* Work instructions:
Range to output from the entries below: the line containing "1.85 to 2.21" through the line containing "atom (neighbours In". Set it down exactly, ends included, nothing else.

-- The records follows --

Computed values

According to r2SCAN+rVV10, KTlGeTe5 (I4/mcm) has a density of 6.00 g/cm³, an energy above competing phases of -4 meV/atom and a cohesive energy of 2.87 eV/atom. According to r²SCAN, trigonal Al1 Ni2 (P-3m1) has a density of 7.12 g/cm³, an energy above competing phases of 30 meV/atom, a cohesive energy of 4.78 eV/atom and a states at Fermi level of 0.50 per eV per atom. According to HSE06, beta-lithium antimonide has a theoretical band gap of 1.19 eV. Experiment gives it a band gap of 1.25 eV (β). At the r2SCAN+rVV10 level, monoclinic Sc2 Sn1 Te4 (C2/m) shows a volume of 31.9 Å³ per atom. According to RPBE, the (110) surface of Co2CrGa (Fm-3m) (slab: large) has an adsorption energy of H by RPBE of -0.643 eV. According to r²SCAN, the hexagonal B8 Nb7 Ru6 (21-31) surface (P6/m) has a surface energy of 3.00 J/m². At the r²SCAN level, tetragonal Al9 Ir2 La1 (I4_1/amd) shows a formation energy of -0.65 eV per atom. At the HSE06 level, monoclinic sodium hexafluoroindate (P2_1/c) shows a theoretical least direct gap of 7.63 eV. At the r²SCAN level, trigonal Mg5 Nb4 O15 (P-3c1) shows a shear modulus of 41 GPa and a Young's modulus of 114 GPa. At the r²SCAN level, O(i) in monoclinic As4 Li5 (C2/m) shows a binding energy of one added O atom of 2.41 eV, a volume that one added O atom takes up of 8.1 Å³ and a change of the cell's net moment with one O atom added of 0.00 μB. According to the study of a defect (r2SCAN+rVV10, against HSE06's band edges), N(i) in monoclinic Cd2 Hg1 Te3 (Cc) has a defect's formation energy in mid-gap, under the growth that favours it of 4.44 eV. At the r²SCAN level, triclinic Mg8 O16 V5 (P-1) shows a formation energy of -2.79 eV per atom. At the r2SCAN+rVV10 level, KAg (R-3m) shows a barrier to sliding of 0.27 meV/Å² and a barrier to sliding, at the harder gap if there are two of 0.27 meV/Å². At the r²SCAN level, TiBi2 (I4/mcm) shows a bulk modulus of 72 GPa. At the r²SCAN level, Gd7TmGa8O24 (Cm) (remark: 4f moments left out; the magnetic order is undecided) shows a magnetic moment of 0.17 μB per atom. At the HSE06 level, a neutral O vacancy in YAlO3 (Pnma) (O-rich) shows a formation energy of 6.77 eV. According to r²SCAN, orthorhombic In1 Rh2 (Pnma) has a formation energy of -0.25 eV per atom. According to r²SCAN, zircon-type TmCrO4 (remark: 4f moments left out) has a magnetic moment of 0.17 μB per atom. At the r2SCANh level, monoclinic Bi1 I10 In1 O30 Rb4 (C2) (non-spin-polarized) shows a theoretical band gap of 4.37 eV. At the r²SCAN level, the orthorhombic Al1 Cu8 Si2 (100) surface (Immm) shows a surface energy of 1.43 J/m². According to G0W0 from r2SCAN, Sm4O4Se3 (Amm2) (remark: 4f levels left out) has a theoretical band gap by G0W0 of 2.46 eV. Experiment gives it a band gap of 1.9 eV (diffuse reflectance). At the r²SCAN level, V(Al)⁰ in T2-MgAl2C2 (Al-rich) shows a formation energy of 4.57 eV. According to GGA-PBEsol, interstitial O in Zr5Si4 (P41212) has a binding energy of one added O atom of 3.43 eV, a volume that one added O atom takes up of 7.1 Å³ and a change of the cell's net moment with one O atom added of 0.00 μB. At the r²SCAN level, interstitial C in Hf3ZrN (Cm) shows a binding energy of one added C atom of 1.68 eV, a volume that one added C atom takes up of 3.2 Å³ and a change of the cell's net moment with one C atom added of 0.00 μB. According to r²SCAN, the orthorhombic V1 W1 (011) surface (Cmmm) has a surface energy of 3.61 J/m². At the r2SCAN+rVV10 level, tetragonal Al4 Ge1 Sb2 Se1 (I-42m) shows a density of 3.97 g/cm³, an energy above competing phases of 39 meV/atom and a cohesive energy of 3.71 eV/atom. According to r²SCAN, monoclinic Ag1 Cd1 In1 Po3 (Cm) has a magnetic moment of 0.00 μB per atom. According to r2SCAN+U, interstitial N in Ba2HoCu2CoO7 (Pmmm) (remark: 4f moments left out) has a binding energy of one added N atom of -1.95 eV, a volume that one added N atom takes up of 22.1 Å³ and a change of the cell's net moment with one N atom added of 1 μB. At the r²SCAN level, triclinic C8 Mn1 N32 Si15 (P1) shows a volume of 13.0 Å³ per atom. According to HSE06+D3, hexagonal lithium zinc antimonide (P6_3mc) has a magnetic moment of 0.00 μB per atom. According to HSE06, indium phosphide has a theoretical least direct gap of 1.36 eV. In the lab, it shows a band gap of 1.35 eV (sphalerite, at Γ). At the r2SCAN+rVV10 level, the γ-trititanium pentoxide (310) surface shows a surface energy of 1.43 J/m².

-- The records concluded --
-- The records follows --

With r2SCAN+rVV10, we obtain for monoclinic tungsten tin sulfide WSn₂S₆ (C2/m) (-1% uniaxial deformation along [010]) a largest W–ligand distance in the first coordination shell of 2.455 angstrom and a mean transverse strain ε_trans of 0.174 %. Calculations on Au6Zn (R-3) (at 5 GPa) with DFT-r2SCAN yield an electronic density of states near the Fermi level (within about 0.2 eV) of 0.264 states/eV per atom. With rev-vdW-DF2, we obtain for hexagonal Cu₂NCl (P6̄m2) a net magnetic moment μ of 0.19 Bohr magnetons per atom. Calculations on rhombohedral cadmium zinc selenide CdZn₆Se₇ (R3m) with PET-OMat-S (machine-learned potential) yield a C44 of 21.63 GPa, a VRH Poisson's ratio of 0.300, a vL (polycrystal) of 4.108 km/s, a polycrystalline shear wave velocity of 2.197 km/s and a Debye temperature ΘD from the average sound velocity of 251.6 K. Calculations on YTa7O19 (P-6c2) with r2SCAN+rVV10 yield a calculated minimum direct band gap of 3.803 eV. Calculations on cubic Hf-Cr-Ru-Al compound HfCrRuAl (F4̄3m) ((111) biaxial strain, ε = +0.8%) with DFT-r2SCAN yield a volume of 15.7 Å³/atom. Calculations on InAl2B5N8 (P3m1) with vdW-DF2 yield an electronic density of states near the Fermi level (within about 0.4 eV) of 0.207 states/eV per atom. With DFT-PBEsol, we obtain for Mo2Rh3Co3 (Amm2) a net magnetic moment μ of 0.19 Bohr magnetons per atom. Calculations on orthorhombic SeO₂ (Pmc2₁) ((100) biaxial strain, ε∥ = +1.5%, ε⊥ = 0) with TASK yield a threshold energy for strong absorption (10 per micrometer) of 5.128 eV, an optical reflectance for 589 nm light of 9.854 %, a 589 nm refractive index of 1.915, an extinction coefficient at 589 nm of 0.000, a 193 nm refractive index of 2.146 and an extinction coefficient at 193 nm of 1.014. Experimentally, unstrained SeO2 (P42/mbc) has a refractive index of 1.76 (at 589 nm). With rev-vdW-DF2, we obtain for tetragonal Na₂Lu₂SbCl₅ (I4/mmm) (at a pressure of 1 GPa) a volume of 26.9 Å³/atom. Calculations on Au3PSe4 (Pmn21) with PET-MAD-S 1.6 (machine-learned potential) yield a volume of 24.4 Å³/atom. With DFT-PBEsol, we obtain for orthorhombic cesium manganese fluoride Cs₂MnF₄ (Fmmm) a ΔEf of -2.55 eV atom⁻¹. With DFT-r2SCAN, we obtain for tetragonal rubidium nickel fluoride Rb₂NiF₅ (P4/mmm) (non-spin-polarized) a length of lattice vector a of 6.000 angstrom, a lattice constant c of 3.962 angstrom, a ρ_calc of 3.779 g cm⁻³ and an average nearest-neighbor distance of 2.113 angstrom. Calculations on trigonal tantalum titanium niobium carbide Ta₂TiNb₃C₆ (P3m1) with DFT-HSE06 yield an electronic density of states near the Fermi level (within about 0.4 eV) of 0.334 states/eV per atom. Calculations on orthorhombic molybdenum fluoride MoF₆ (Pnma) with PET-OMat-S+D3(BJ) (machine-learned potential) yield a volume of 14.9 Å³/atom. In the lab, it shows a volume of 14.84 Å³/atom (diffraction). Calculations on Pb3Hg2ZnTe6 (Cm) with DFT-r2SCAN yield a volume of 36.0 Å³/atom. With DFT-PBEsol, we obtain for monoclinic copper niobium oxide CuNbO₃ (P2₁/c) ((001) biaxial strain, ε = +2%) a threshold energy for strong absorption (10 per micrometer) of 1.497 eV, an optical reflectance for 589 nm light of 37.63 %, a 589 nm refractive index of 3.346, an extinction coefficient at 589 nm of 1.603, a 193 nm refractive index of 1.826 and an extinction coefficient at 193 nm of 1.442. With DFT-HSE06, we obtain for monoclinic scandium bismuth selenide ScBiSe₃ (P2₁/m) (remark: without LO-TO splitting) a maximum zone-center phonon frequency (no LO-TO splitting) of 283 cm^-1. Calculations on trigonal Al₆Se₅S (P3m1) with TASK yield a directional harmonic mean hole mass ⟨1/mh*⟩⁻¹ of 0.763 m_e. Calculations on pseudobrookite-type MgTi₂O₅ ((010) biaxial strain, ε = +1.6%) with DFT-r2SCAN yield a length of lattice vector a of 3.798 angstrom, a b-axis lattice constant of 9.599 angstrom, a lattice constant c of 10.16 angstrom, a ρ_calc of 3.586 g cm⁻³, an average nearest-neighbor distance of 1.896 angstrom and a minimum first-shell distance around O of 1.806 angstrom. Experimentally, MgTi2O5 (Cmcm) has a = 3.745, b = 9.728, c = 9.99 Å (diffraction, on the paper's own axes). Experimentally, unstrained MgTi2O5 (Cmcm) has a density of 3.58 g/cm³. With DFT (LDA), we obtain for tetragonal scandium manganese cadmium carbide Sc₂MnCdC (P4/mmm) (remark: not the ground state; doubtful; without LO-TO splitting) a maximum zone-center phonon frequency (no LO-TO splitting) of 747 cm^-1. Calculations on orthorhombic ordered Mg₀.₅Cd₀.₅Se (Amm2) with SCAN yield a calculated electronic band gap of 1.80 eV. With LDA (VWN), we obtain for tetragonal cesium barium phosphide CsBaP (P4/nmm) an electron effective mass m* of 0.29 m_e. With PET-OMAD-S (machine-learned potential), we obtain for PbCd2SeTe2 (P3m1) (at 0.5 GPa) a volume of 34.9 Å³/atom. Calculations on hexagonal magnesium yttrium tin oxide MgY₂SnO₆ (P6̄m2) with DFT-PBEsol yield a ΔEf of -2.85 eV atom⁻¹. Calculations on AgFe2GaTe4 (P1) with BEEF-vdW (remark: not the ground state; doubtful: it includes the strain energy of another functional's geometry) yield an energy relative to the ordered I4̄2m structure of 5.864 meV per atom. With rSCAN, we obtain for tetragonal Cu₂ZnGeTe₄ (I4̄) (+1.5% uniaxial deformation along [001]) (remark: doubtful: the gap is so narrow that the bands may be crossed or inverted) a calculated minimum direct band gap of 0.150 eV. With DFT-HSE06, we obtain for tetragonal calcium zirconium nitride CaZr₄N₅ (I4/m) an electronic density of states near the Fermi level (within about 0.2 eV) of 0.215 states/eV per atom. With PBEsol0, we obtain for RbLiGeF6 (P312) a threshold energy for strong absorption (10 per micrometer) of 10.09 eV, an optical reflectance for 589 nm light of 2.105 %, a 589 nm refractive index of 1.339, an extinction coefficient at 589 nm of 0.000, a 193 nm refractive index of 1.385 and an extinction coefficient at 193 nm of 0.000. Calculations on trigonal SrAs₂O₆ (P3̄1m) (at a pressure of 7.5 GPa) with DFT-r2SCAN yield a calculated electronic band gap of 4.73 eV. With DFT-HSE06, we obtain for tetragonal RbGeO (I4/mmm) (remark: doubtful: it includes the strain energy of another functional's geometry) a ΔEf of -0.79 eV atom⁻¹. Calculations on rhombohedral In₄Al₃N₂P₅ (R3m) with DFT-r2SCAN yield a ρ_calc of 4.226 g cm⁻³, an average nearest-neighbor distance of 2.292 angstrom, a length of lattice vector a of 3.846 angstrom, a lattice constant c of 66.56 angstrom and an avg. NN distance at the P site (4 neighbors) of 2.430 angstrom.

-- The records concluded --
-- The records follows --

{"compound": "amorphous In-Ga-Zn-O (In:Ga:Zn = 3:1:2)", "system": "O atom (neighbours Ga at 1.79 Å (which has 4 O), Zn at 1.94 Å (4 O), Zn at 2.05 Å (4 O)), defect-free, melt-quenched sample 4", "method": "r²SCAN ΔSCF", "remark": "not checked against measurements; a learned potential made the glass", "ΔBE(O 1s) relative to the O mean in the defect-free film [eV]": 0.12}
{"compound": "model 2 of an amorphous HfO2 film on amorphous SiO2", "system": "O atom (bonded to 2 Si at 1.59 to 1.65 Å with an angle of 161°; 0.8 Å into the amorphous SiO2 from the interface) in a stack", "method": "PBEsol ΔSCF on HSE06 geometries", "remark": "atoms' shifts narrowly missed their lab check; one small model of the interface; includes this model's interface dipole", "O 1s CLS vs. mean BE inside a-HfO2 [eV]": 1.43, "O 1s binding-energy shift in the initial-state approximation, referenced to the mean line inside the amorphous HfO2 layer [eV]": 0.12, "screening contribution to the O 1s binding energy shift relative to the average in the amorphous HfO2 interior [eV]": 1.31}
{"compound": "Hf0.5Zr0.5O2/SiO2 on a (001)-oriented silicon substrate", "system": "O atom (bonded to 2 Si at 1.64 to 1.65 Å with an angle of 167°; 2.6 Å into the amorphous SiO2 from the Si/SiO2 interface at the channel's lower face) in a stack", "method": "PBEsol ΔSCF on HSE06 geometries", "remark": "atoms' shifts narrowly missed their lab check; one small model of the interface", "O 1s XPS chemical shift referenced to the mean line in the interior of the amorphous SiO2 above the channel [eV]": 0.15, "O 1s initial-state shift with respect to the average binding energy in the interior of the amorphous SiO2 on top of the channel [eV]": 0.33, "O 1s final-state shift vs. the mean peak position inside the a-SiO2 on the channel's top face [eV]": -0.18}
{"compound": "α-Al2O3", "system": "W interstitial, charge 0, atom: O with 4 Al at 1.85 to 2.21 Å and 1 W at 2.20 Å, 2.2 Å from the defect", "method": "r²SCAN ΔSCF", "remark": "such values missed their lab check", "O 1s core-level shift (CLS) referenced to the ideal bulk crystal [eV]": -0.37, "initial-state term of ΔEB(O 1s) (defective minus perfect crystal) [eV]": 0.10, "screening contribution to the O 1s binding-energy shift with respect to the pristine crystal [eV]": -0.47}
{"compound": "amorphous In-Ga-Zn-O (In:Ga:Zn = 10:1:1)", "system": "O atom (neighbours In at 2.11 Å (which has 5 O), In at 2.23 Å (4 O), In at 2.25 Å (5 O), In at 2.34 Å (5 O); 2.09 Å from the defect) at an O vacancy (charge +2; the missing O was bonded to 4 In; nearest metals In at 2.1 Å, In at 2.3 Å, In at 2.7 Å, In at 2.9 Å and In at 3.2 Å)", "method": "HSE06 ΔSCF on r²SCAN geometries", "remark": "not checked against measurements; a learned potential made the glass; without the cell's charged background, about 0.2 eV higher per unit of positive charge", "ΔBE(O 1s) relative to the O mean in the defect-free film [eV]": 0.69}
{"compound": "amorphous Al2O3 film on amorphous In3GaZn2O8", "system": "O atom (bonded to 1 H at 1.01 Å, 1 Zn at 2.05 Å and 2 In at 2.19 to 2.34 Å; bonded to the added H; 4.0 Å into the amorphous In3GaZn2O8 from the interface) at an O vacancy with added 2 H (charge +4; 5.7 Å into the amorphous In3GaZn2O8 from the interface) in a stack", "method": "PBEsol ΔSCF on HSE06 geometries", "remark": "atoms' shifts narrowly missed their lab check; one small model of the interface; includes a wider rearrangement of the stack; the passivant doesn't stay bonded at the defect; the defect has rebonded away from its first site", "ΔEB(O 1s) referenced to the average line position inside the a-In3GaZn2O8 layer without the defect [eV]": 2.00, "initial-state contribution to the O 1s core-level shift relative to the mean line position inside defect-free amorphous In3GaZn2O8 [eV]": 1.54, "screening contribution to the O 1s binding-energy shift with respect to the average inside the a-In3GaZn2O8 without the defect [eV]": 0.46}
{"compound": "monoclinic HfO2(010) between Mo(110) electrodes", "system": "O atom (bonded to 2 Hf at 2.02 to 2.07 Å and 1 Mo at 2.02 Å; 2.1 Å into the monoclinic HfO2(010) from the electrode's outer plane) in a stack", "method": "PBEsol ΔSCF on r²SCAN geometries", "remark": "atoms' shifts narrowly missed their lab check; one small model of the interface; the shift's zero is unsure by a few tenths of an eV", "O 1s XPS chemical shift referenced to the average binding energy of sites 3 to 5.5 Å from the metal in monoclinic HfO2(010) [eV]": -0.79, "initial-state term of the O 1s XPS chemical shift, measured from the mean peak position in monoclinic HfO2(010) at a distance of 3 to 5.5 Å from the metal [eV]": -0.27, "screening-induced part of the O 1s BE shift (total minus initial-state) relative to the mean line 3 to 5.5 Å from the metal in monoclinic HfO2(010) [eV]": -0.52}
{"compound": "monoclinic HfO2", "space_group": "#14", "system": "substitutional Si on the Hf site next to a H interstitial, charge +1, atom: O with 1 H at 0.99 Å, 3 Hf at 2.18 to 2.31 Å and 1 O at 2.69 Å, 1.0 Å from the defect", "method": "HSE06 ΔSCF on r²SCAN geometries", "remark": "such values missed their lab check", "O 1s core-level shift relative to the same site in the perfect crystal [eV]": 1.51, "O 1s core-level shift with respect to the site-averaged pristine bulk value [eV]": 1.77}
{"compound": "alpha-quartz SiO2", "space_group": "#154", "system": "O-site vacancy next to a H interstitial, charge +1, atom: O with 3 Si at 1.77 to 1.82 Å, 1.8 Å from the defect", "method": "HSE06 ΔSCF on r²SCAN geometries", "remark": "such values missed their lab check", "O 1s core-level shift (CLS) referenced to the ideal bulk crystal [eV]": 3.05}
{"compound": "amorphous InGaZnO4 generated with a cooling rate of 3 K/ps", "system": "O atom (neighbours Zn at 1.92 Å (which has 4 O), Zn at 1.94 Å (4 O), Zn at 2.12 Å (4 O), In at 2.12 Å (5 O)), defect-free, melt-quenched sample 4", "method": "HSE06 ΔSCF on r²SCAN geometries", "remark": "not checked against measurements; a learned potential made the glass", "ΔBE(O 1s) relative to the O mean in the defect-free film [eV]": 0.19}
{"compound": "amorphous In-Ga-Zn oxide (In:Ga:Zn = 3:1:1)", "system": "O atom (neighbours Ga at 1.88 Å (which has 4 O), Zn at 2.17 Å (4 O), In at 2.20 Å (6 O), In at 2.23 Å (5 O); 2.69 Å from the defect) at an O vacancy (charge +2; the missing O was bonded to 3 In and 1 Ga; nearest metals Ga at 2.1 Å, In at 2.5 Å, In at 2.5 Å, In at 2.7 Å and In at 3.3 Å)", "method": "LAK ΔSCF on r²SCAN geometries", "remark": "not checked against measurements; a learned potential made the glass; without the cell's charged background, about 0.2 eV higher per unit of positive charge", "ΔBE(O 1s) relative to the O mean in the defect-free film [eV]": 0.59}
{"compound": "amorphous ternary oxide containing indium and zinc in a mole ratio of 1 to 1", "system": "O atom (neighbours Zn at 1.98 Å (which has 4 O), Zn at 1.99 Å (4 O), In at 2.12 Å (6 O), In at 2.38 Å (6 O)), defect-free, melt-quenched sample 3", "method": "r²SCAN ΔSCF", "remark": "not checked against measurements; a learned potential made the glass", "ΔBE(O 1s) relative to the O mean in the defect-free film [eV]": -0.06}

-- The records concluded --

* Your solution:
{"compound": "α-Al2O3", "system": "W interstitial, charge 0, atom: O with 4 Al at 1.85 to 2.21 Å and 1 W at 2.20 Å, 2.2 Å from the defect", "method": "r²SCAN ΔSCF", "remark": "such values missed their lab check", "O 1s core-level shift (CLS) referenced to the ideal bulk crystal [eV]": -0.37, "initial-state term of ΔEB(O 1s) (defective minus perfect crystal) [eV]": 0.10, "screening contribution to the O 1s binding-energy shift with respect to the pristine crystal [eV]": -0.47}
{"compound": "amorphous In-Ga-Zn-O (In:Ga:Zn = 10:1:1)", "system": "O atom (neighbours In at 2.11 Å (which has 5 O), In at 2.23 Å (4 O), In at 2.25 Å (5 O), In at 2.34 Å (5 O); 2.09 Å from the defect) at an O vacancy (charge +2; the missing O was bonded to 4 In; nearest metals In at 2.1 Å, In at 2.3 Å, In at 2.7 Å, In at 2.9 Å and In at 3.2 Å)", "method": "HSE06 ΔSCF on r²SCAN geometries", "remark": "not checked against measurements; a learned potential made the glass; without the cell's charged background, about 0.2 eV higher per unit of positive charge", "ΔBE(O 1s) relative to the O mean in the defect-free film [eV]": 0.69}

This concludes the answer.